I don’t think it’s appropriate to go into details about why we broke up. That information is for us and who we chose as close confidants. Plus, it is one of those situations where I don’t actually hate my ex-partner as much as I’m disappointed with how everything unfolded. Perhaps if I did, it would make dealing with it easier. But then again, I’m not too sure that would be the case either. The truth of the matter was that there were more good times than bad.

There’s no denying we both love and care greatly for each other. But like any kind of relationship, it does take work, and it has to be a conscious decision to actively look at ways to overcome hurdles together. Sometimes, this means looking inward at what shapes our emotions and feelings and what we do with them when confronted with specific situations. Especially when one possesses aspects of an anxious-attachment and the other those of a avoidant-attachment.

Both can trigger each other’s worst fears, making it a game of tug-of-war. Hindsight has shown me that this can continue into the early breakup stage as well.

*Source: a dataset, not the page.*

Calculated properties

the coincidence interface of Cu(001) with TiN(001) (matched at 13:9 surface cells, rotated by 33.7°, TiN strained by 1.5% and 1.5%) was studied in PBEsol (remark: not checked against measurements; an idealized interface), where its W$_{cl}$ inside Cu (interfacial Cu layer stays attached) equals 3.00 J/m2. Within HSE06, $\mathrm{F_{i}}$ in ordered Hf$_{0.5}$Zr$_{0.5}$O$_2$ (space group P$\bar{1}$) (atomically ordered alloy) is found to have a F–Zr nearest-neighbour bond length for charge -1 of 2.18 Å. Within r²SCAN, an In atom (bonded to 5 O; 3.60 Å from the defect) at an O vacancy holding two H (charge 0; as two H on metals; the missing O was bonded to 4 In; nearest metals In at 2.1 Å, In at 2.2 Å, In at 2.7 Å, In at 3.0 Å and In at 3.5 Å) in amorphous indium-zinc oxide (2:1 In:Zn) (remark: such values missed their lab check, which had only other elements; a learned potential made the glass; the structure isn't a minimum in HSE06) is found to have a C_Q(¹¹⁵In) of 360 MHz and an electric field gradient asymmetry parameter of 0.46. 4H-SiC (P63mc) with In on 2.78% of the C sites (1.3×10²¹ cm⁻³) (periodic array of neutral dopants, site beside 4 Si (hexagonal), at the undoped r2SCAN lattice, site symmetry 3m, no spin-orbit coupling) was studied in HSE06 on r2SCAN geometries (remark: not checked against measurements; another form is close in energy, and other methods may prefer it), where its band velocity relative to the undoped band's (corrected for the array's band folding, valence band, at the level that one hole per dopant would reach) equals 0.91, its spectral weight kept by the valence band after unfolding, at the nominal E$_F$ for one hole per dopant equals 77 %, its share of the band on In (valence band, at the level that one hole per dopant would reach) equals 0.4 % and its share of the band on the replaced atom before doping (valence band, at the level that one hole per dopant would reach) equals 2.1 %. Within r2SCAN with semicore states, a Ga atom (bonded to 4 O at 1.83 to 1.88 Å) in low-density amorphous InGaZnO$_4$ (5.53 g/cm³) (pristine, quenched model 4) (remark: such values missed their lab check; a learned potential made the glass) is found to have a nuclear quadrupole coupling constant C_Q of ⁷¹Ga of 11.3 MHz. a 6-atom Mo cluster on Ru(0001) (lowest form found, unreacted with the surface) was studied in r2SCAN+rVV10 (remark: this method missed its lab check), where its energy gain per atom on clustering of isolated adatoms (positive if clustering is favorable) equals 0.09 eV, its energy cost of splitting off one atom as an isolated adatom equals 0.27 eV, its E$_{form}$ per atom (vs. bulk metal) equals 0.85 eV, its per-atom atomisation energy of the adsorbed cluster into gas-phase atoms, leaving the clean slab equals 5.14 eV, its energy cost of dividing into two surface-bound clusters with 4 and 2 atoms equals 0.77 eV and its energy cost of dividing into two surface-bound clusters with 3 and 3 atoms equals 0.64 eV. zinc blende Ga0.75Sc0.25N with Gd on 8.33% of the cation sites (stress-free, one quasi-random Ga32Sc12Gd4N48 cell) was studied in LDA (remark: not checked against measurements), where its energy referenced to the wurtzite polymorph equals 63.2 meV per formula unit. Within transition-state theory on r2SCAN+rVV10, WCl5 adsorbed on a full inhibitor layer of bis(dimethylamino)dimethylsilane (bound by SiMe2(NMe2)2 + H* → SiC4H12N* + C2H7N; 1.8 per nm²), less one molecule per cell, on amorphous Al$_2$O$_3$ with 7.2 OH/nm² (1.11 nm² supercell) (remark: not checked against measurements; one patch of a glass that a learned potential made; the slab has a lower form; with estimated vibrations) is found to have an activation energy for molecular desorption from the Arrhenius equation at 400 °C of 1.77 eV, a lg(A/s⁻¹) for desorption of the undissociated molecule, T = 400 °C of 18.1, a log10(k$_{des}$/s⁻¹) for molecular desorption at 250 °C of 1.0, a log10(k$_{des}$/s⁻¹) for molecular desorption at 400 °C of 4.8 and a log10(k$_{des}$/s⁻¹) for molecular desorption at 550 °C of 7.2. Within CCSD(T)//ωB97X-D3(BJ), the gas-phase dissociation SeHEt → SeH + C2H5 (remark: not checked against measurements) is found to have a BDE(0 K) of 2.62 eV. The band of the scissor of NH2 bonded to two Si (one mode per cell) at the reacting site after the step N-MoF5* + N2H4 → N-MoF4(NHNH2)* + HF (earlier: MoF6 binds at N-H and loses F as HF; one surface proton had also moved) on β-phase Si$_3$N$_4$ (0001) surface with areal densities of 6.0 NH$_2$/nm² and 6.0 NH/nm² (cell area 1.5 nm²) was studied in PBEsol (remark: not checked against measurements; the product may have lower forms), where its integrated IR absorption intensity per cell, polarised along the surface normal equals 14 km/mol. Within PBEsol, the $\mathrm{B_{Si}}$-$\mathrm{V_{Si}}$ associate in diamond cubic silicon (space group Fd$\bar{3}$m) (most stable configuration on the diffusion path) (remark: a rival form or path lies close; the same calculation in r2SCAN missed its lab check) is found to have a P$_{min}$ (q = 0), lowest principal value of the elastic dipole tensor P$_{ij}$ (P > 0 for expansion) of -26.1 eV, a median of the three elastic dipole tensor eigenvalues for the defect with charge 0 (positive when the crystal tends to expand) of -13.3 eV and a highest principal component of the elastic dipole tensor, P$_{max}$ (charge state 0, positive for expansion of the host) of -7.8 eV. the gas-phase dissociative electron attachment e⁻ + SiHFCl2 → SiHFCl⁻ + Cl was studied in PBE0-D3(BJ)//ωB97X-D3(BJ) (remark: not checked against measurements), where its thermodynamic threshold (T = 0 K) equals 2.81 eV.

The anxious attachment wants to try to calm and normalise things, while the avoidant wants space to feel calm and normal.

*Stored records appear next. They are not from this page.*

First-principles data

[MS2] GaSe, sheet: formation energy per atom = -0.58 eV atom⁻¹
[PET-MAD-S 1.6 (machine-learned potential)] wurtzite AlN (P63mc), +1% uniaxial strain along [0001]: cell volume per atom = 10.5 Å³ per atom [experimental value: unstrained AlN (P63mc): volume 10.43 Å³/atom (diffraction)]
[DFT-PBE] Li2Al4PtNi (R-3m): formation energy per atom = -0.65 eV atom⁻¹
[PET-MAD-S 1.6 (machine-learned potential)] intermetallic TaNb2Ru9 (P4/mmm): cell volume per atom = 14.6 Å³ per atom
[DFT-PBE] SnBaSO6 (F-43m): formation energy per atom = -1.16 eV atom⁻¹
[DFT-PBE] intermetallic MgAl (R-3m), -3% uniaxial strain along [1-100]: average DOS within approximately ±0.2 eV of the Fermi level = 0.401 states/eV per atom, Fermi velocity averaged over the Fermi surface = 12.24 10⁵ m/s, elastic strain energy = 4.401 meV per atom, axial stress under uniaxial loading (tensile positive) = -2.388 GPa
[DFT-PBE] tungsten dinitride (WN2) (P-6m2), -1% uniaxial strain along [1-100]: calculated bandgap = 1.05 eV
[PET-OMat-S (machine-learned potential)] intermetallic Cd3Y2Pb3 (P-6m2): cell volume per atom = 29.5 Å³ per atom
[PET-OMat-S (machine-learned potential)] Na2IBr (P4/mmm): cell volume per atom = 31.5 Å³ per atom
[DFT-PBE] Hf2ZrN2 (R-3m), +2.4% biaxial strain in the (10-10) plane: (10-10) out-of-plane strain = -1.345 %
[PET-OMAD-S (machine-learned potential)] nitratine (sodium nitrate) (R-3c), +1.5% biaxial strain in the (0001) plane: cell volume per atom = 12.7 Å³ per atom [experimental value: unstrained NaNO3 (R-3c): volume 12.69 Å³/atom (diffraction)]
[MACE-MPA-0 (machine-learned potential)] NbZrO4 (P-4m2): elastic stiffness coefficient c11 = 314.8 GPa, elastic stiffness coefficient c12 = 225.0 GPa, elastic stiffness coefficient c13 = 83.52 GPa, elastic stiffness coefficient c33 = 280.5 GPa, elastic stiffness coefficient c44 = -35.85 GPa
[DFT-PBEsol] cuprous oxide (Cu2O) (Pn-3m), +1.5% uniaxial strain along [111]: elastic strain energy = 0.023 meV per atom, axial stress under uniaxial loading (tensile positive) = 0.092 GPa
[SevenNet-0 (machine-learned potential)] TiVO4 (titanium vanadium oxide) (I41md): cell volume per atom = 10.6 Å³ per atom
[DFT-PBE] intermetallic La5In3 (P63/mcm) (remark: without LO-TO splitting): highest phonon wavenumber at q = 0 (without LO–TO splitting) = 116 1/cm
[DFT-r2SCAN] Li5FeNi4O10 (lithium iron nickel oxide) (R-3m): maximum local spin moment = 4.100 Bohr magnetons
[DFT-r2SCAN] Ge5Se2Te3 (R-3m): formation energy per atom = -0.04 eV atom⁻¹
[PET-OMat-S (machine-learned potential)] BAlP2 (P-4m2), +3% shear strain between [110] and [001]: elastic strain energy = 4.032 meV per atom, τ = 2.653 GPa
[DFT-PBEsol] BaAl2ZrO6 (barium aluminum zirconium oxide) (P4/mmm): unit-cell edge length a = 3.735 Å, unit cell dimension c = 7.445 Å, ρ = 6.052 g/cm^3, ⟨dNN⟩ = 1.995 Å
[DFT-PBE] BTaSi2 (R3m), at 8 GPa: cell volume per atom = 13.3 Å³ per atom
[DFT-PBEsol] YSc2InN4 (yttrium scandium indium nitride) (R-3m), -3.6% uniaxial strain along [0001], other dimensions held: harmonic average of the effective mass of holes over crystal directions = 0.572 m₀, elastic strain energy = 19.25 meV per atom, axial stress under uniaxial loading (tensile positive) = -13.81 GPa
[DFT (LDA)] Ta3WSi2 (C2): average DOS within approximately ±0.4 eV of the Fermi level = 0.639 states/eV per atom
[WC] GaInPSb (Cm) (remark: doubtful: it includes the strain energy of another functional's geometry): formation energy per atom = -0.15 eV atom⁻¹
[MACE-MPA-0 (machine-learned potential)] intermetallic CoFe (P-3m1): cell volume per atom = 11.8 Å³ per atom [experimental value: CoFe (Pm-3m): volume 11.66 Å³/atom (diffraction)]
[DFT-PBEsol] Li2TaNbO6 (lithium tantalum niobium oxide) (P4/mmm): calculated minimum direct energy gap = 2.071 eV
[DFT-PBEsol] intermetallic WNbCo6 (P4/mmm), +1.2% biaxial strain in the (001) plane: average DOS within approximately ±0.2 eV of the Fermi level = 0.992 states/eV per atom, elastic strain energy = 4.323 meV per atom, mean in-plane normal stress in the tension-positive convention = 5.168 GPa
[MS2] layered hexagonal scandium nitride (remark: doubtful: it includes the strain energy of another functional's geometry): formation energy per atom = -1.92 eV atom⁻¹ [experimental value: ScN (Fm-3m): formation enthalpy -75 kcal/mol (298 K)]
[DFT-PBE] CdMgSiGeO6 (R3), +2.25% biaxial strain in the (0001) plane, other dimensions held (remark: doubtful): harmonic average of the effective mass of holes over crystal directions = 2.481 m₀
[DFT-r2SCAN] Sr4RuIrO8 (strontium ruthenium iridium oxide) (C2/m) (remark: doubtful: it includes the strain energy of another functional's geometry): formation energy per atom = -2.29 eV atom⁻¹
[DFT-PBE] YRu3Si2 (yttrium ruthenium silicide) (P6/mmm), -2% biaxial strain in the (0001) plane (remark: doubtful: the k-mesh, or the interpolation on it, may be too coarse): average DOS within approximately ±0.2 eV of the Fermi level = 0.945 states/eV per atom
[EAM (force field)] intermetallic CoNi4Pd5 (P-6m2): Hill shear modulus = 47.34 GPa, E_VRH = 129.0 GPa, elastic stiffness coefficient c11 = 238.2 GPa, elastic stiffness coefficient c12 = 141.7 GPa, elastic stiffness coefficient c13 = 102.2 GPa, elastic stiffness coefficient c33 = 244.7 GPa
[DFT (LDA)] intermetallic Ir2Au2Ga3Al3 (Pm), -0.8% uniaxial strain along [001]: cell volume per atom = 16.0 Å³ per atom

There were times during the relationship when our reactions to certain situations came from a place of fear due to our attachment styles., further triggering each other to go around in circles. We could have been more proactive and mindful of the other’s autonomy and needs rather than just our own, which could have led to navigating things in a more healthy and comfortable way for both of us.

Upon reflecting on the recent relationship breakdown, I’ve realised my part in how things unfolded. I recognise that aspects I could have handled better stemmed from fears tied to my attachment style. It’s crucial to acknowledge that while we may distance ourselves from a past relationship, the underlying fears that influenced our actions don’t simply vanish. Without addressing these fears, they linger beneath the surface, posing a risk of recurring patterns in future connections.

This is why relationships of any type take work. It’s two people with completely separate lives, emotions, needs, and feelings coming together to coexist in a space they have made a conscious decision to share with each other. Even at the moment, it’s clear we still care deeply for each other, but we’re both struggling with the dynamic of our connection changing after such an emotional event. We’re trying to navigate through the process while juggling certain behavioural patterns out of self-preservation. 

The solution doesn’t lie in avoiding similar connections in the future, as they aren’t inherently negative. Instead, it requires introspection and a commitment to confronting and reshaping these fears that arise in certain situations. By doing so, we can reduce the triggers of our current attachment styles, allowing them to evolve into more secure behaviour patterns.

Considering this, teamwork dynamics are vital for all successful connections. Effective communication and a willingness to understand each other’s emotions and feelings are essential components of fostering healthy relationships in whatever form they may take.

I am still determining what the future holds for both of us. Let’s be honest; it’s a shock to the system when you’ve grown accustomed to living a life together with someone and then go to living one without them in it. All those little habits and routines that you had grown used to have completely vanished. Space is needed to properly process what’s happened as well as the changes that come with it.

Whether we get back together or find a healthy way to remain friends, it is essential for both of us to remember that neither of us gets brownie points from the previous relationship. This new connection would a fresh start, with the lessons learned from our shared past.